Modern Bow Hunting

Modern Bow Hunting
By Thomas Forbes from his book 'Guide To Better Archery'

Following World War I the late Saxton T. Pope demonstrated that a skilled hunter armed with a medieval broad-headed arrow and a yew bow was able to kill practically every type of game animal in North America including the Kodiak and Grizzly bears and the elusive mountain sheep.

The modern Dean of bowhunters is Howard Hill, who not satisfied with matching his skill with the bow against the game of the North American continent, extended his conquests of wild game to Africa where the mighty elephant has fallen to his bow.

His book, "Wild Adventure," published by The Stackpole Company is a thrilling account of his adventures in hunting and photographing wild game.

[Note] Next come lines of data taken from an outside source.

| Crystal | Space group | Case | measured | Theory | Remark | m$_e$* [mₑ] |
|---|---|---|---|---|---|---|
| BeP$_2$ | #14 | - | - | r²SCAN | doubtful | 0.45 |
| Cs$_2$CuAuCl$_2$Br$_4$ | #139 | -3% uniaxial strain along [100], other dimensions held | - | TASK | - | 0.32 |
| rh-In$_2$O$_3$ | - | +0.75% shear strain between [0001] and [1-100] | unstrained In2O3 (Ia-3): electron mass 0.3 m_e (crystalline) | GGA-PBEsol | doubtful: the differences between the cells may be largely numerical noise or rounding | 0.15 |
| Li$_3$UO$_4$ | #13 | - | - | HSE06 | doubtful | 6.28 |
| C10H6P4O4 | Fmmm | - | - | LDA | doubtful: the gap is so narrow that the bands may be inverted | 0.17 |
| CdCN2 | R-3m | -1.6% biaxial strain in the (0001) plane | - | HSE06 | - | 0.66 |
| Tl$_2$SnSeTe | #11 | - | - | mTASK | - | 0.22 |
| Ba$_2$PbS$_3$ | #164 | - | - | GGA-PBEsol | - | 0.34 |
| Cd3MgS2Te2 | Pmm2 | - | - | LMBJ | - | 0.22 |
| SiC2N4 | Pn-3m | +3% biaxial strain in the (001) plane | - | WC | - | 0.76 |
| LaNbO4 | I41/amd | - | - | r²SCAN | - | 1.11 |
| C$_6$H$_{10}$Cl$_4$N$_4$Pt | #2 | at 1 GPa | - | r2SCAN+rVV10 | - | 2.61 |
| rhombohedral BiFeO$_3$ | #161 | +1.8% shear strain between [1-100] and [11-20] | - | r2SCAN+rVV10 | - | 4.08 |
| MoPF$_6$ | #148 | - | - | MGGAC | - | 1.06 |
| Mg$_3$P$_2$O$_8$ | #64 | +2% biaxial strain in the (001) plane | - | r²SCAN | - | 0.44 |
| HgZnSeTe | Cc | - | - | r²SCAN | - | 0.04 |
| YAuSnS$_3$ | #63 | - | - | GGA-PBEsol | - | 0.34 |
| GaSiO$_3$ | #162 | - | - | HSE06 | - | 0.40 |
| HfO2 | Pbcn | -1.5% uniaxial strain along [001] | - | GLLB-SC | - | 1.08 |
| CS$_2$ | #136 | - | - | v2-sregTM | - | 1.63 |
| GeH2Cl2 | C2/m | - | - | r2SCAN+rVV10 | - | 0.53 |
| C$_6$H$_3$Cl$_3$ | #15 | -2.4% biaxial strain in the (001) plane | - | PBEsol+D3(BJ) | - | 4.96 |
| C$_{16}$H$_{22}$N$_2$O$_4$S | #1 | at 2 GPa | - | HLE17 | - | 1.30 |
| BiAgSeTe | #166 | - | - | BLYP | - | 0.14 |
| KBi$_2$NbO$_6$ | #146 | - | - | LDA | - | 1.35 |
| SnO | #29 | +3% uniaxial strain along [100], other dimensions held | - | r2SCAN+rVV10 | doubtful | 0.54 |
| C$_{10}$H$_6$Ga$_2$F$_4$N$_4$ | #12 | +3% uniaxial strain along [001] | - | r2SCAN+rVV10 | doubtful | 3.69 |
| InGa$_2$Al$_3$As$_6$ | #156 | -0.8% uniaxial strain along [11-20] | - | r²SCAN | - | 0.16 |
| HfMnRhGe | #216 | - | - | r²SCAN | - | 1.84 |
| KLuTe4 | P4/nbm | - | - | r²SCAN | doubtful: the gap is so narrow that the bands may be inverted | 0.49 |
| C$_{12}$H$_4$F$_4$Cl$_2$Se$_2$ | #2 | -1% uniaxial strain along [010] | - | rVV10 | doubtful | 5.75 |
| titanite-type CaGe$_2$O$_5$ | #15 | +1.8% shear strain between [100] and [010] | - | r²SCAN | - | 0.35 |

Too many novices have equipped themselves with heavy hunting bows which are a definite handicap to them in their efforts to learn to shoot. Deer have been killed with thirty-five pound bows, and the average distance from which deer were shot in Wisconsin during the past five years is twenty-eight yards.

It is not contended that an expert bowman cannot shoot accurately with a sixty pound bow, or that a heavy bow is not a suitable weapon for the hunting field. To the contrary, he will consistently shoot better with a heavy bow at short ranges, and particularly at the ranges which statistics show deer are shot. It is maintained, however, that the novice will find it extremely difficult, if not impossible, to develop proper shooting form, and spend the hours of practice necessary to perfect that form, unless he uses a bow which he can draw and hold without extreme effort. Good form is gained through practicing correct procedure at all times.

Good form is the result of thoughtful application of approved shooting methods. Unless you can learn to repeat each movement in exactly the same manner every time that you release an arrow, you cannot expect to register hits consistently on the target. The time, money, and effort expended to get within bow shot of a deer is wasted unless you can send an arrow to a vital spot. A bow used correctly is an ccurate and a deadly weapon, and its effectiveness is limited only by the skill of the individual bowhunter. Accuracy is the end product of good form plus plenty of practice. If you are a beginner, the logical step is to join your local archery club, and learn to shoot.